* Assignment
Does the passage on bullies agree with each of these statements? Reply yes or no to each and quote the exact words that decide it. 1. There is only one sort of bully in the world. 2. The bullied have learned not to live in the pretense of the past. 3. Bitterness is something to hold on to.

* Passage for review
◇ ◇ ◇ ◇
Those bullies grow up and are surprised at how we feel about them. Unfortunately, they may go on bullying people as well as their own children while we find more ways to build more courage to work another day without much fanfare. We may applaud for the underdogs, comeback kids and may even consider that we finally escaped if we are able to leave the torment of schoolyards, churches, or even our families.

When you grow older, you find there are different sorts of bullies in the world. They call you names behind their hypocritical religious views. They taunt you for living outside their 1950s TV sitcom of normal. They defile your picture, your ideas, and very being. They beat you into submission and force you to fall in line. We cannot be frightened of Hell when Earth has been the definition of horror.

These bullies, they will never know what sensations will overcome you when people rip your child away because of some test of religion or supposed lifestyle. They will not know the betrayal felt when family members are willing to hurt your spouse and kids because they are not what they envisioned. They will never know the defeat you have when you are kicked out of the house for simply being who you are. They will not know the awful torment of knowing that your family will be the focus of the many attacks from around the community because your family does not conform.

Fortunately for us, we, the bullied, have learned to not live in the pretense of the past or stale sitcoms. We realize there is such a thing as real respect and real compassion. Some of us, instead, become empowered by bitterness; some by pride of finally feeling untouchable by the bullies. We can question why we could not enjoy days without harassment, torment or physical torture. We do not want to watch sinister fingers scheme to hurt us again.

Still, bitterness is an attachment that should be released otherwise it may evolve into more senseless hatred and violence. Maybe, this is why many want to drown out those memories and experiences through alcohol and drugs to escape that haunting history. Yet, we “made it” this far.
◇ ◇ ◇ ◇
* Supplied material
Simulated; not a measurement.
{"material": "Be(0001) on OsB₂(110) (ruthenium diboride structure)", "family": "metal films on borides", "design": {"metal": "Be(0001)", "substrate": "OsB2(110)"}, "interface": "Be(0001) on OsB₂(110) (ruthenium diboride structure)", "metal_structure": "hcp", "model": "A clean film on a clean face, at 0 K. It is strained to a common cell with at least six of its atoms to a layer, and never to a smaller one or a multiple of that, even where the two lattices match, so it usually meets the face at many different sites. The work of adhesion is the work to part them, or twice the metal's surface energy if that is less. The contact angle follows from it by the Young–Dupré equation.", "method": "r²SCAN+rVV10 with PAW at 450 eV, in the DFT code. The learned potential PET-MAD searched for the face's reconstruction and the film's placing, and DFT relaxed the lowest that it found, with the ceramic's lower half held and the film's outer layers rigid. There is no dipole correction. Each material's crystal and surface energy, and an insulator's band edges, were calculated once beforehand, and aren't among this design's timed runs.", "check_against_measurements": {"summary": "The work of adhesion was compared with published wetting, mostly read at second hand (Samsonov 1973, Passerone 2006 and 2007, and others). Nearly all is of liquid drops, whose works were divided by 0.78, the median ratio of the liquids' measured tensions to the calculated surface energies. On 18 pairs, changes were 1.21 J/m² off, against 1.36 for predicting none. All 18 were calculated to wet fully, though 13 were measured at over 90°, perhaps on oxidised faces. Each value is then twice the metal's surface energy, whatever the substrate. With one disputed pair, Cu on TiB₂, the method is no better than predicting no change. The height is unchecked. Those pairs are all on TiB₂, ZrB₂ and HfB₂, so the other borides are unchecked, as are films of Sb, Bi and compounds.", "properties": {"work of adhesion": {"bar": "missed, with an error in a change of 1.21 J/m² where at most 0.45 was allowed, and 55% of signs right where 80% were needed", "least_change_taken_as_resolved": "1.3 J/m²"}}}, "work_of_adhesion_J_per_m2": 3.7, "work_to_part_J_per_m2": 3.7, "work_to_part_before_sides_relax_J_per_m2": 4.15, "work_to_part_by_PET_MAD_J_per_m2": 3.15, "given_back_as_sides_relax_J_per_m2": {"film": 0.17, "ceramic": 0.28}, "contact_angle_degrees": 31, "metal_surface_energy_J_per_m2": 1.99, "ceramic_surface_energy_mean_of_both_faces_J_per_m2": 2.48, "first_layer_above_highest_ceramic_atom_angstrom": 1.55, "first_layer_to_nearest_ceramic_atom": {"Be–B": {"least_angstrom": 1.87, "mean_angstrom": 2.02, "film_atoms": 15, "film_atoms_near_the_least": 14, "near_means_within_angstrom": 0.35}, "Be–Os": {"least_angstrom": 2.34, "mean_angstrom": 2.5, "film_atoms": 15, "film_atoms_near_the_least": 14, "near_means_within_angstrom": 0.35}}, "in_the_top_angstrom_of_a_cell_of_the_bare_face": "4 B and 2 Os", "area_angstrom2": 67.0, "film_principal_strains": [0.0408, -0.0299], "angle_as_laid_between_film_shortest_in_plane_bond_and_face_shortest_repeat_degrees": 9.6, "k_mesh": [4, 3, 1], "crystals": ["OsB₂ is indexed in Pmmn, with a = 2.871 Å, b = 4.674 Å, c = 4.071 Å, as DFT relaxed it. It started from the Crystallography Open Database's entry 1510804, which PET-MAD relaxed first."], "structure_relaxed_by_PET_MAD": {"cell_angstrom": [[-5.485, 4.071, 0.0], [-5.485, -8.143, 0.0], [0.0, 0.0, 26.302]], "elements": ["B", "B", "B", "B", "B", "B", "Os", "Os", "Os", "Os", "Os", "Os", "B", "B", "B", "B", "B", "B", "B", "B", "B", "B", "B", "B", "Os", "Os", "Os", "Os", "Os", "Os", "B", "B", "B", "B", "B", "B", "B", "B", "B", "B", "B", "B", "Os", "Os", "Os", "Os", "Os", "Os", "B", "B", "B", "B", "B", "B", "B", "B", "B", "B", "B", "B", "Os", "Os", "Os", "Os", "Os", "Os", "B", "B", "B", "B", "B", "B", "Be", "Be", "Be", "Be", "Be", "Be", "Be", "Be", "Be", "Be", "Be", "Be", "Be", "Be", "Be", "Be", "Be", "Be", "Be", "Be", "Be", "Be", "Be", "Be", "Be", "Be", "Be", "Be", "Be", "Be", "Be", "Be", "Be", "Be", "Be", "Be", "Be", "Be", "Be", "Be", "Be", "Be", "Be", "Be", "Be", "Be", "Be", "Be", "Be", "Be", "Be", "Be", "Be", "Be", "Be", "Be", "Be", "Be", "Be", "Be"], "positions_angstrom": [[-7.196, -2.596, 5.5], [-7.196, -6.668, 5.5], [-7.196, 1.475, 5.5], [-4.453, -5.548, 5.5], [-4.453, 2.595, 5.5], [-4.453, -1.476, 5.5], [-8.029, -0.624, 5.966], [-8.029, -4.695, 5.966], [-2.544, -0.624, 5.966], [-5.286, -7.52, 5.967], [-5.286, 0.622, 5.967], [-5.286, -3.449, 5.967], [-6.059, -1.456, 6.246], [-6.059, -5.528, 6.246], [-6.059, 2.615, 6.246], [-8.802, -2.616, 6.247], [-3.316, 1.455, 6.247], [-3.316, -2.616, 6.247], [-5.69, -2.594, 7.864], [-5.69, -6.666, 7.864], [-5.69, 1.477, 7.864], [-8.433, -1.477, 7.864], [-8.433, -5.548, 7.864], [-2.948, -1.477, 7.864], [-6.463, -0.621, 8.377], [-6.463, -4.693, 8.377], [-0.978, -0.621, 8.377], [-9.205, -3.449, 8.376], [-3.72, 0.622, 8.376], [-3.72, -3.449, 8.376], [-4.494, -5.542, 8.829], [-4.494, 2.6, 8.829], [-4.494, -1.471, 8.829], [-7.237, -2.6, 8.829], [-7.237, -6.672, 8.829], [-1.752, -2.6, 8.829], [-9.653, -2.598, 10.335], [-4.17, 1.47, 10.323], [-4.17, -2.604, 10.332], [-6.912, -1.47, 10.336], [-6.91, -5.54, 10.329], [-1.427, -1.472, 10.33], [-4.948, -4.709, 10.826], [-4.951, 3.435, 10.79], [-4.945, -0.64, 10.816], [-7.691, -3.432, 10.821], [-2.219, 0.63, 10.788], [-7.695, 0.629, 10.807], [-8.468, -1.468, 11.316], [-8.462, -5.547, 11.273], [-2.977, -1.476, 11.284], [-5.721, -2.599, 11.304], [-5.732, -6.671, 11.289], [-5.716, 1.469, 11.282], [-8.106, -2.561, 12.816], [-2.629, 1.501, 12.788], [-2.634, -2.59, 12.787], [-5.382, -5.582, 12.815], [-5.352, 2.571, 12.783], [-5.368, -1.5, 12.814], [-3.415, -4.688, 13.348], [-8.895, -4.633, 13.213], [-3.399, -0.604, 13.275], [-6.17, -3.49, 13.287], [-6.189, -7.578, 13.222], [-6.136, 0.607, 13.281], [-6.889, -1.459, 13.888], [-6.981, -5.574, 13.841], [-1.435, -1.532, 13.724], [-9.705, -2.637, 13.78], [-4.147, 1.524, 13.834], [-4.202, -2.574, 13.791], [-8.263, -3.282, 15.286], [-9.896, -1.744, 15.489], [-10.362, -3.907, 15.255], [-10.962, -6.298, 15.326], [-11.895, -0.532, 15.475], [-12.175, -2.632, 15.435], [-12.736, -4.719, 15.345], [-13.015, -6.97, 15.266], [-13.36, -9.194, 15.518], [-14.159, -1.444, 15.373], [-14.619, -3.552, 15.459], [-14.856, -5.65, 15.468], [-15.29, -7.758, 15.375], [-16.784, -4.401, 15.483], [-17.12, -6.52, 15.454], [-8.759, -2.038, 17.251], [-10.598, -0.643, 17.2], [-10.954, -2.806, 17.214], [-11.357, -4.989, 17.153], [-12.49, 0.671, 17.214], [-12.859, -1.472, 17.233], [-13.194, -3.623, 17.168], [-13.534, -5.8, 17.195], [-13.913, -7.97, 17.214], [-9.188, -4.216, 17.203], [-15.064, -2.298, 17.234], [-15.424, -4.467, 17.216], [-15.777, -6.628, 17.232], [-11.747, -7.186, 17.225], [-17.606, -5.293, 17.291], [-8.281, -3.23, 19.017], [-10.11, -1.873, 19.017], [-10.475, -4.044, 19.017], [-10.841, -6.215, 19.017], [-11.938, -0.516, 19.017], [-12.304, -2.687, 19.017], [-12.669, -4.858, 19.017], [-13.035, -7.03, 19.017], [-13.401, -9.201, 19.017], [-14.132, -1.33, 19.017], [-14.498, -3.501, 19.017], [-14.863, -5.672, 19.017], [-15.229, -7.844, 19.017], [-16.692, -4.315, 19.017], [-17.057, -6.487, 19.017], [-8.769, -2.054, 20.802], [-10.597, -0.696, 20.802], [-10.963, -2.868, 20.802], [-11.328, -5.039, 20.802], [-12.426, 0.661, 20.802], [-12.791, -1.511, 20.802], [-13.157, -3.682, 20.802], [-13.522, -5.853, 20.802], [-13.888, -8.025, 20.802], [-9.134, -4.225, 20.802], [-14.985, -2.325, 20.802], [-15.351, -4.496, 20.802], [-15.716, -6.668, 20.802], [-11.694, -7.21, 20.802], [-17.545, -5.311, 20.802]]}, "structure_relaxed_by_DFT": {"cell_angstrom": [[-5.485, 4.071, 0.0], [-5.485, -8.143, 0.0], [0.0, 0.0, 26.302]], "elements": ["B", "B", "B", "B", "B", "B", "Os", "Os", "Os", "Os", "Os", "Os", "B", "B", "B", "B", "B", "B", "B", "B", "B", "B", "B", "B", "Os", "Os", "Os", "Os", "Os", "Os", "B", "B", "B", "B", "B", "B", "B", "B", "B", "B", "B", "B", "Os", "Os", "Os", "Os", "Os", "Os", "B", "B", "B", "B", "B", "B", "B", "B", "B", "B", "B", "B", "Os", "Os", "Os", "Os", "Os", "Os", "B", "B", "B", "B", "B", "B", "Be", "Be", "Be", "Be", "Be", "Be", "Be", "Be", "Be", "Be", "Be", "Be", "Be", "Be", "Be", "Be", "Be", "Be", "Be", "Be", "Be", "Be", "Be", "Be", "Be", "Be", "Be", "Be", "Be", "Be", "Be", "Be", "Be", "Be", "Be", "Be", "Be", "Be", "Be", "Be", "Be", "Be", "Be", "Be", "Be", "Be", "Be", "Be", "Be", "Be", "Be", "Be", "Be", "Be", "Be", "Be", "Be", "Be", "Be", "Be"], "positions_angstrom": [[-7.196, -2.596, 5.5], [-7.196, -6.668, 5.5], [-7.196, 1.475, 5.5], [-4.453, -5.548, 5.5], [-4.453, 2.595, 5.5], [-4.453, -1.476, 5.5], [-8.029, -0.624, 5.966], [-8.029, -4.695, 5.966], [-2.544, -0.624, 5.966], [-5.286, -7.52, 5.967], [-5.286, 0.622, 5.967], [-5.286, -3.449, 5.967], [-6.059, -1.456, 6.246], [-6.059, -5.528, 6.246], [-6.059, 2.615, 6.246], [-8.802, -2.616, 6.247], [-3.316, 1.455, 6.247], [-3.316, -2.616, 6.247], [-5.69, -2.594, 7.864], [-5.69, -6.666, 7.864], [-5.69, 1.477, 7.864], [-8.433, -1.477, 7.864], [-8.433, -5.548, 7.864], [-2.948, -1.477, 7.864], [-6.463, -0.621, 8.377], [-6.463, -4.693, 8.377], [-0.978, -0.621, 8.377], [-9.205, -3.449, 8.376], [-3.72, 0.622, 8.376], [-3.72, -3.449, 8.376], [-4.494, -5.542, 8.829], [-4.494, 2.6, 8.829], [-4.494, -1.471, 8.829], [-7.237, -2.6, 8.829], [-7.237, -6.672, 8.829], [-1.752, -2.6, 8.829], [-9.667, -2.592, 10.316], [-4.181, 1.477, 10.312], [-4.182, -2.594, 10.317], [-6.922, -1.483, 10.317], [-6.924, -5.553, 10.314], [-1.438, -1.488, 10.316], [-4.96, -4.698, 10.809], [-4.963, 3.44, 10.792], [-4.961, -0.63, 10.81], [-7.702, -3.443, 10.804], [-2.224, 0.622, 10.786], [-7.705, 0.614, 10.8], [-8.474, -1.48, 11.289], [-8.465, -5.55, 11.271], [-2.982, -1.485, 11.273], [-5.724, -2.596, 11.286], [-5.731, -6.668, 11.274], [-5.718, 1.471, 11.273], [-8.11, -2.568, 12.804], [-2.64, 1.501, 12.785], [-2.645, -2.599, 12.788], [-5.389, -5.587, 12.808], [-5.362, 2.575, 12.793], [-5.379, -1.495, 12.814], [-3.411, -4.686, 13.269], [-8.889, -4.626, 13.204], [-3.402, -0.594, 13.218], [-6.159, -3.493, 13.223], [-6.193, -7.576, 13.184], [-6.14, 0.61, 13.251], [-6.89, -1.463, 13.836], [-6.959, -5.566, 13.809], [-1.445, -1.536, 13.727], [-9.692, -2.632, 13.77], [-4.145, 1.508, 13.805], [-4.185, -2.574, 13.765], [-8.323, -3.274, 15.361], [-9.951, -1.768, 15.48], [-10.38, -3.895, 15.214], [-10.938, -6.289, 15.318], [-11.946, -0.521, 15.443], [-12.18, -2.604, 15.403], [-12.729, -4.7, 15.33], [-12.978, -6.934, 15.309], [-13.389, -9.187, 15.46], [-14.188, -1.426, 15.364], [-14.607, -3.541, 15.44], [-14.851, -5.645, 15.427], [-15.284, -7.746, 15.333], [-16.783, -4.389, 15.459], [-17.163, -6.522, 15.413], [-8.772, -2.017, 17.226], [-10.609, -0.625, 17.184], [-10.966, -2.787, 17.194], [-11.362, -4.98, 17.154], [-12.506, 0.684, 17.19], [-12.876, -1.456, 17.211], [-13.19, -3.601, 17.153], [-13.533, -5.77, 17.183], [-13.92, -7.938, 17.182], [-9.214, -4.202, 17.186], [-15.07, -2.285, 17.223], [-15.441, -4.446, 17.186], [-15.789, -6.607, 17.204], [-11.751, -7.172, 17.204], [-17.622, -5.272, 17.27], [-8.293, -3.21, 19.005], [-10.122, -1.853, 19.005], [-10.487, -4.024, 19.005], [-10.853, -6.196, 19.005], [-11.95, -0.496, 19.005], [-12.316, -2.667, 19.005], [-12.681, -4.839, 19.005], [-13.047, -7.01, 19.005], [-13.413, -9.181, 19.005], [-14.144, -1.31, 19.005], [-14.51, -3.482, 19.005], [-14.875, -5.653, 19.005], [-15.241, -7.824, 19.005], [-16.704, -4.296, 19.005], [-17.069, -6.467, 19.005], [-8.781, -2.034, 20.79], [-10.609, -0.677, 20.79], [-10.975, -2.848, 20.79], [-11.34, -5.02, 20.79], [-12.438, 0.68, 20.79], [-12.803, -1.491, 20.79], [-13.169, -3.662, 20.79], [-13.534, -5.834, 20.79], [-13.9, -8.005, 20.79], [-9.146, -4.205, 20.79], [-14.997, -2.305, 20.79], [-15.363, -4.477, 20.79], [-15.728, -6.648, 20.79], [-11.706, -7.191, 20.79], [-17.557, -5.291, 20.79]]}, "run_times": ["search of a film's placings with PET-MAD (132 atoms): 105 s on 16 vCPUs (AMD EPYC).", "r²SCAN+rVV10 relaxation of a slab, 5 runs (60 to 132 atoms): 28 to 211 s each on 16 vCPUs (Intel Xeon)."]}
◇ ◇ ◇ ◇
* Task answer
1. No: "there are different sorts of bullies in the world"
2. Yes: "we, the bullied, have learned to not live in the pretense of the past"
3. No: "bitterness is an attachment that should be released"